* [Document segment]:
┌──
RJ45 https://www.apple.com/imac-pro/specs/
 
Thanks for the link. It will be a squeeze, though - especially if any bus-powered devices are in use with a Vega 64 with 16 GiB HBM2.

If you are thinking something like the 60+ W required for charging laptops over thunderbolt 3, I don't think this will be supported. This is not a requirement for TB3.

I haven't been able to figure out if the 11 TFLOP number that Apple advertises for the iMac Pro is for Vega 56 or Vega 64. Everything other spec on that page says "up to" but not for the GPU.
 
If you are thinking something like the 60+ W required for charging laptops over thunderbolt 3, I don't think this will be supported. This is not a requirement for TB3.
It does seem to be a USB-C requirement, though, to support bus-powered 3.5" drives and similar medium wattage devices.

That's assuming that the USB-C connectors are true USB-C, and not just T-Bolt3 using the C connectors.
 
It does seem to be a USB-C requirement, though, to support bus-powered 3.5" drives and similar medium wattage devices.

That's assuming that the USB-C connectors are true USB-C, and not just T-Bolt3 using the C connectors.

USB-C requirements are a subset of TB3. I'm sure there will be enough power for bus powered HDDs and SSDs.
 
Since we seem to be obsessed about compute performance, don't forget that this is coming very soon:

http://www.anandtech.com/show/11559...ces-pcie-tesla-v100-available-later-this-year

30 TFLOPs of FP16, 15 TFLOPs of FP32 raw computing power. Oh, and 120 TFLOPs for deep learning, just as icing on the cake. Given how late Vega is, that's the real competition at the high end, and Vega has come up short.

I was going to respond to the "graphics workloads in professional applications are actually compute" comment, but it's so laughably false that I won't bother. If you are rendering triangles, then it's a graphics pipeline. If you are running a compute kernel, then it's compute. This is not rocket science.

If you think we can get our hands on that beast for less than $3k, I want to live in your world! LOL
[doublepost=1501868807][/doublepost]You guys have seen this video, correct? I believe this is what Koyoot is arguing. Give the drivers and Bios's time to mature. AMD is NOTORIOUS for having horrendous drivers at launch. I for one, would love for to see Vega improve over time. I plan to purchase one for an eGPU box for my son and I believe this will be the card shipping with Apple's modular Mac. I DO, however, hope that modular means PCIe slots because I'd like to also be able to put a GTX 1080 in my Mac as well. Why because choice is king.

 
If you think we can get our hands on that beast for less than $3k, I want to live in your world! LOL

Consumer volta is not going to be far behind. Its reasonable that GV102/Titan V/GTX 2080 Ti could be a 15+ TFLOP card given that GP102 is only a 470 mm2 die and they could probably get up to 600 mm2.
 
If you think we can get our hands on that beast for less than $3k, I want to live in your world! LOL
[doublepost=1501868807][/doublepost]You guys have seen this video, correct? I believe this is what Koyoot is arguing. Give the drivers and Bios's time to mature. AMD is NOTORIOUS for having horrendous drivers at launch. I for one, would love for to see Vega improve over time. I plan to purchase one for an eGPU box for my son and I believe this will be the card shipping with Apple's modular Mac. I DO, however, hope that modular means PCIe slots because I'd like to also be able to put a GTX 1080 in my Mac as well. Why because choice is king.
└──
* [Task list]:
#1 Answer these questions from the forum thread about Vega and the iMac Pro.
(a) What TFLOP number does Apple advertise for the iMac Pro?
(b) What die size is given for GP102?
(c) For whom does a poster plan to purchase a Vega card for an eGPU box?
#2 Decide whether each statement agrees with the forum thread about Vega and the iMac Pro, giving yes or no and quoting the words that settle it.
(a) Supplying the 60+ W needed to charge laptops is required for TB3.
(b) A poster is confident that bus powered HDDs and SSDs will get enough power.
(c) AMD is known for having excellent drivers at launch.

* [The data]:
┌──
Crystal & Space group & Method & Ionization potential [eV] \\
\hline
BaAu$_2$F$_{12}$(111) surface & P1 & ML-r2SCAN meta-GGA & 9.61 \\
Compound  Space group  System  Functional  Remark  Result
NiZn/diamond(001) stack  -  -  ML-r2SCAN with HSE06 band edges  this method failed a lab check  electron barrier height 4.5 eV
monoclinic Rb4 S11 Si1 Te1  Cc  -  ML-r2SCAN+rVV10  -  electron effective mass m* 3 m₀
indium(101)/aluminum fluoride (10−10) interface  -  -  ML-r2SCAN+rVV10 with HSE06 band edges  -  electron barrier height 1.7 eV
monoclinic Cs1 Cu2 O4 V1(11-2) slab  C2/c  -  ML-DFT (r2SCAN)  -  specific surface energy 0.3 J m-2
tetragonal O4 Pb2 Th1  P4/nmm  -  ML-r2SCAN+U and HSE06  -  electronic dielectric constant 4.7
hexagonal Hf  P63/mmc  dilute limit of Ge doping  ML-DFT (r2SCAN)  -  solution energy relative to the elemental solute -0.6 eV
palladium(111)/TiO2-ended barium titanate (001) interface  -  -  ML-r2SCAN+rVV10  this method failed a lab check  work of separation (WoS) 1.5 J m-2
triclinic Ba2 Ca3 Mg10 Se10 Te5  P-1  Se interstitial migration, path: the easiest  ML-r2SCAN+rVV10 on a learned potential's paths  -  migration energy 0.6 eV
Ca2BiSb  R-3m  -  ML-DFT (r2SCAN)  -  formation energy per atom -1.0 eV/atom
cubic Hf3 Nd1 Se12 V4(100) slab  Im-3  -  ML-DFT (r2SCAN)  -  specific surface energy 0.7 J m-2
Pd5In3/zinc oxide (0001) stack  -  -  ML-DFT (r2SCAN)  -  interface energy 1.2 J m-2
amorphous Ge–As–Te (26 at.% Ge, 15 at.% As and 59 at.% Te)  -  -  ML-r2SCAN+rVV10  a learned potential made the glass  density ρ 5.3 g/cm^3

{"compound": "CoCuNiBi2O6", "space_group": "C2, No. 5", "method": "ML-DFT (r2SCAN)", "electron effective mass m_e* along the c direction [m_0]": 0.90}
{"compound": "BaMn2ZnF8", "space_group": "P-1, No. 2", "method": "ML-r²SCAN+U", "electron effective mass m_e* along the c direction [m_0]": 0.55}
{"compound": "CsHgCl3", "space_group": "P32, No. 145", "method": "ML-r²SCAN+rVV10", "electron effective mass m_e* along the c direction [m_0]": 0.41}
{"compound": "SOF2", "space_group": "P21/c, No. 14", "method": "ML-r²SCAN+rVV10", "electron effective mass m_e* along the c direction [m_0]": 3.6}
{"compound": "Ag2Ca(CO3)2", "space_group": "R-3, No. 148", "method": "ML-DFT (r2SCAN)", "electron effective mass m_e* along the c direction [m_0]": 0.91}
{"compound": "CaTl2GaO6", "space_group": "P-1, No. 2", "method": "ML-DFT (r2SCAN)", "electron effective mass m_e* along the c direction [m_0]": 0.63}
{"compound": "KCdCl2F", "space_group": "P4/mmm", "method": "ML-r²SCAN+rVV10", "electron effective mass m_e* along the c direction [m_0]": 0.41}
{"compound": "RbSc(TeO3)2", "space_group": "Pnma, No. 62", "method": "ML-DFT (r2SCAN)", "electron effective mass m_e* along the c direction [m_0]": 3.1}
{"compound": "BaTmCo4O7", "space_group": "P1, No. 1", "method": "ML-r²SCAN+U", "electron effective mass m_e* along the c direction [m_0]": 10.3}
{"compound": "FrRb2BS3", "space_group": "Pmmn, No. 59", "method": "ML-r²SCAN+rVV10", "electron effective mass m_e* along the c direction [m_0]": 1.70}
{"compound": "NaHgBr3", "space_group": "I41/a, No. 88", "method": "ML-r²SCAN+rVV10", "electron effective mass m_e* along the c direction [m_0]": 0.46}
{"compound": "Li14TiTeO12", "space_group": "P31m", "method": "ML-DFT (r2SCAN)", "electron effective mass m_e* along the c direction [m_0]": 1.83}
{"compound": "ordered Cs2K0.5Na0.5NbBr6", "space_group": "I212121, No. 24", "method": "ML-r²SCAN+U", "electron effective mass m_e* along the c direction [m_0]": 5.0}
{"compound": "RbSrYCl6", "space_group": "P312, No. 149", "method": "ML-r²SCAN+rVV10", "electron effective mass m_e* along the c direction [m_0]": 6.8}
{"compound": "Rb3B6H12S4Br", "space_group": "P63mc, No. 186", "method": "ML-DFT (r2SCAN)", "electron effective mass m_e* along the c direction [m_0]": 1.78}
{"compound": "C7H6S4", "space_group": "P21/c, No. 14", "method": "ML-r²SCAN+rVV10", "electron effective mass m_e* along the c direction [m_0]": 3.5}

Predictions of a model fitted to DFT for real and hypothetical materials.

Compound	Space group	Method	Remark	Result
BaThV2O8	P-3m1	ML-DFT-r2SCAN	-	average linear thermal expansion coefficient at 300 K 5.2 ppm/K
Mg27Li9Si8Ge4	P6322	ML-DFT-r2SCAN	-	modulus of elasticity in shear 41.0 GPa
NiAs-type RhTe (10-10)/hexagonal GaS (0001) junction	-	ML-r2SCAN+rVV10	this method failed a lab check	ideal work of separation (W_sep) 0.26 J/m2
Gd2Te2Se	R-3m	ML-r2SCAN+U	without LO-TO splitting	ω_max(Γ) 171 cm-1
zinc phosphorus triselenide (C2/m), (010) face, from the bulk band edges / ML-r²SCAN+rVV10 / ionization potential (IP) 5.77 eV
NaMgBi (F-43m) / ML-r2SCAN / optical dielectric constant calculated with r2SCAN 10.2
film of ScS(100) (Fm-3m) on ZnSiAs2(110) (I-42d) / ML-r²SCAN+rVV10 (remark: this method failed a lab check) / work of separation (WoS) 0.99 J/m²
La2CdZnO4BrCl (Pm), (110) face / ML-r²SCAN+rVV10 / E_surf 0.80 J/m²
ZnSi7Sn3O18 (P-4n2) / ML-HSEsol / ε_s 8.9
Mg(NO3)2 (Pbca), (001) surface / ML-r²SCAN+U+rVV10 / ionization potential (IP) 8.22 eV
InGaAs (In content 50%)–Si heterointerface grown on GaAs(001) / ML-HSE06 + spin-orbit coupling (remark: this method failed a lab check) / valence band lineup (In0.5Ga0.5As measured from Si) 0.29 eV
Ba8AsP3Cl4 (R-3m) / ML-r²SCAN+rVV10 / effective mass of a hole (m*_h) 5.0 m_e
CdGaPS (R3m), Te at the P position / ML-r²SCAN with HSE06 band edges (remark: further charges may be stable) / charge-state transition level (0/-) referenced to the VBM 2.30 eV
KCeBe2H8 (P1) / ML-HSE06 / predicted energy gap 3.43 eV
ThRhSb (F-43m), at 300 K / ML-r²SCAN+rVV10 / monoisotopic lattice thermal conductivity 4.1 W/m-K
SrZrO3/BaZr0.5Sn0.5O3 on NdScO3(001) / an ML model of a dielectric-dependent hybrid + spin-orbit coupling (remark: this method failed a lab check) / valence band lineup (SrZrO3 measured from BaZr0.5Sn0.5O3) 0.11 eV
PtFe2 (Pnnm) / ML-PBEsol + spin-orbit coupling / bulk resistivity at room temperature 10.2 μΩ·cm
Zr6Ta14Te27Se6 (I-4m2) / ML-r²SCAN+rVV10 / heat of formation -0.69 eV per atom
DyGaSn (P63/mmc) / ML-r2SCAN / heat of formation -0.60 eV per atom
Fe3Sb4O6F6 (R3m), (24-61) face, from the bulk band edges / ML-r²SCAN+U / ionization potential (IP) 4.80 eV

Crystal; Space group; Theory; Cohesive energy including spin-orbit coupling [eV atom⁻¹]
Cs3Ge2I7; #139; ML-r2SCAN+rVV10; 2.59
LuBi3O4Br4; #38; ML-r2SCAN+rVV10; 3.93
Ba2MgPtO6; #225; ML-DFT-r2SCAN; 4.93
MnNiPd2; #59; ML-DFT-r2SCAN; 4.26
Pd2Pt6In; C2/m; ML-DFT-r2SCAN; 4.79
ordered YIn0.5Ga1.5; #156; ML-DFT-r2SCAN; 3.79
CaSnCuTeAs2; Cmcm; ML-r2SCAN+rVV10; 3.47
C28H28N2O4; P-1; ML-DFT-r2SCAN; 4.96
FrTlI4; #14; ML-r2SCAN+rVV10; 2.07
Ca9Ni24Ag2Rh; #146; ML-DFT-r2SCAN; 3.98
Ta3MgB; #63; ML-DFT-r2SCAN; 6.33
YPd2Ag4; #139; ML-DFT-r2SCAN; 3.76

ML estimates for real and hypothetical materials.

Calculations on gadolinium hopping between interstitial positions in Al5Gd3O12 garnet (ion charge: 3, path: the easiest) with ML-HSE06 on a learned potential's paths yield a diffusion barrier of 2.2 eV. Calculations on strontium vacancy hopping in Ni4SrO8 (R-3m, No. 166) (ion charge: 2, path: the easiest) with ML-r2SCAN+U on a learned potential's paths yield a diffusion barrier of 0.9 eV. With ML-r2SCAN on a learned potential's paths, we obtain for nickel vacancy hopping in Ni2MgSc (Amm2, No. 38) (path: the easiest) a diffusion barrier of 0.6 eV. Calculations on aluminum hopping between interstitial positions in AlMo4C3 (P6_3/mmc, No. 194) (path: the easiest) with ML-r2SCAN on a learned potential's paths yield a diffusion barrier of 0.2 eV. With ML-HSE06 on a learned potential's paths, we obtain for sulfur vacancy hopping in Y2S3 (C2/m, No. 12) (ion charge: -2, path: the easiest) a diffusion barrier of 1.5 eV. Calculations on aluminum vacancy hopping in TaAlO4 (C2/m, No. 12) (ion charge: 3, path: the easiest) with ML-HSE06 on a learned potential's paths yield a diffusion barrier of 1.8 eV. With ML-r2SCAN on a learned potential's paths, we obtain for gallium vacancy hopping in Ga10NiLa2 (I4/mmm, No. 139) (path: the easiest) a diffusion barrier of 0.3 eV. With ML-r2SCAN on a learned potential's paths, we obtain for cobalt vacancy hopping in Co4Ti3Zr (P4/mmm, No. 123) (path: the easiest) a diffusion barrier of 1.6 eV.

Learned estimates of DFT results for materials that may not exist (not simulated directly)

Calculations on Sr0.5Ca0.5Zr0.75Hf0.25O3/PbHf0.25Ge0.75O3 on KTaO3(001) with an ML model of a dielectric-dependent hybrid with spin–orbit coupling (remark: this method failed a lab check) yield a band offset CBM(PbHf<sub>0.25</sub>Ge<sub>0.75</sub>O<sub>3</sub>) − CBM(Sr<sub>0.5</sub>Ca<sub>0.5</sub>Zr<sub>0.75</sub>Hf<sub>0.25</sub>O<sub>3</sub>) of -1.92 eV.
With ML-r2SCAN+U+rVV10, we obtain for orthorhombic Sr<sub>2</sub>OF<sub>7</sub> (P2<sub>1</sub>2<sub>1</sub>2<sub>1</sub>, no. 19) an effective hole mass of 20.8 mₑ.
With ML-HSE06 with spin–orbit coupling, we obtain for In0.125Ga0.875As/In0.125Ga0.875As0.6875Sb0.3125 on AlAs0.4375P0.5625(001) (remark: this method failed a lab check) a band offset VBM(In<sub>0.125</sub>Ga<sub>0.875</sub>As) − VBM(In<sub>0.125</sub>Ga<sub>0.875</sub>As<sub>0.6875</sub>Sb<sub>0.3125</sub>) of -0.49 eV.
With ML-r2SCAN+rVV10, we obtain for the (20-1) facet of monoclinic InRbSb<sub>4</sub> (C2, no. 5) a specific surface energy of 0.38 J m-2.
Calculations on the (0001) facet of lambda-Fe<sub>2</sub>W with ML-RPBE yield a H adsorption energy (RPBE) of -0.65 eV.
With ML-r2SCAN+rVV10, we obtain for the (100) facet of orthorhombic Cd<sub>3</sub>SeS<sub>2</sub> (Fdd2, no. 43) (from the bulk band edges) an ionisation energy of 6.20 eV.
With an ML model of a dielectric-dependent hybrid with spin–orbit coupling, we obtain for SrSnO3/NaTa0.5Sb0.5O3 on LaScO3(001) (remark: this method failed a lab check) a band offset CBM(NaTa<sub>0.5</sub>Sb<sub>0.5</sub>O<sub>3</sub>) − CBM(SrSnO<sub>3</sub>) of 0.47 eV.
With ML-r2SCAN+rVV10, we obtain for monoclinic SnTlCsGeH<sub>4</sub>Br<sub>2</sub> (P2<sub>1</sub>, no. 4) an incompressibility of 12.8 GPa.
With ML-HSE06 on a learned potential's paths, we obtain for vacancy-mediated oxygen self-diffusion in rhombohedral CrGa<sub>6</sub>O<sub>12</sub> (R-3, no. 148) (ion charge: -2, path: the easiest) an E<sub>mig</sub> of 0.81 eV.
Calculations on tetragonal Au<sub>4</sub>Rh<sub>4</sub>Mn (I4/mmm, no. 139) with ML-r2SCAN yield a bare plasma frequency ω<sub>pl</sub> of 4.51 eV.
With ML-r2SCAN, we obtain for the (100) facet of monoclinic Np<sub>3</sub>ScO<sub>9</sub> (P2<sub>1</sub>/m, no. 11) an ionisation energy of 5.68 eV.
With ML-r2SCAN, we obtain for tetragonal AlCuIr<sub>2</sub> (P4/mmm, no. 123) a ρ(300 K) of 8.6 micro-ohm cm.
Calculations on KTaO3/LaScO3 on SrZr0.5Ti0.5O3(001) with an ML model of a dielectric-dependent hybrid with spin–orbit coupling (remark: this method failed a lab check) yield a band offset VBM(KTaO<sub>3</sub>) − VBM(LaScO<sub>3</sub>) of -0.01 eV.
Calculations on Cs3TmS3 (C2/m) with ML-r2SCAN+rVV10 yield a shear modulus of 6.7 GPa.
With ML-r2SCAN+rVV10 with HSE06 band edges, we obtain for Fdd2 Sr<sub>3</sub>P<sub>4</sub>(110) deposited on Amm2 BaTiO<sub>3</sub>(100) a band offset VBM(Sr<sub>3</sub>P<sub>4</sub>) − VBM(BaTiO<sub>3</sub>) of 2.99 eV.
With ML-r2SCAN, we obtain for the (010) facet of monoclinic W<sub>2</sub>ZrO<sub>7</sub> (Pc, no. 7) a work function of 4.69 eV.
└──
* [Responses by item number]:
#1
(a) 11
(b) 470 mm2
(c) The poster's son

#2
(a) No: "This is not a requirement for TB3."
(b) Yes: "I'm sure there will be enough power for bus powered HDDs and SSDs."
(c) No: "AMD is NOTORIOUS for having horrendous drivers at launch."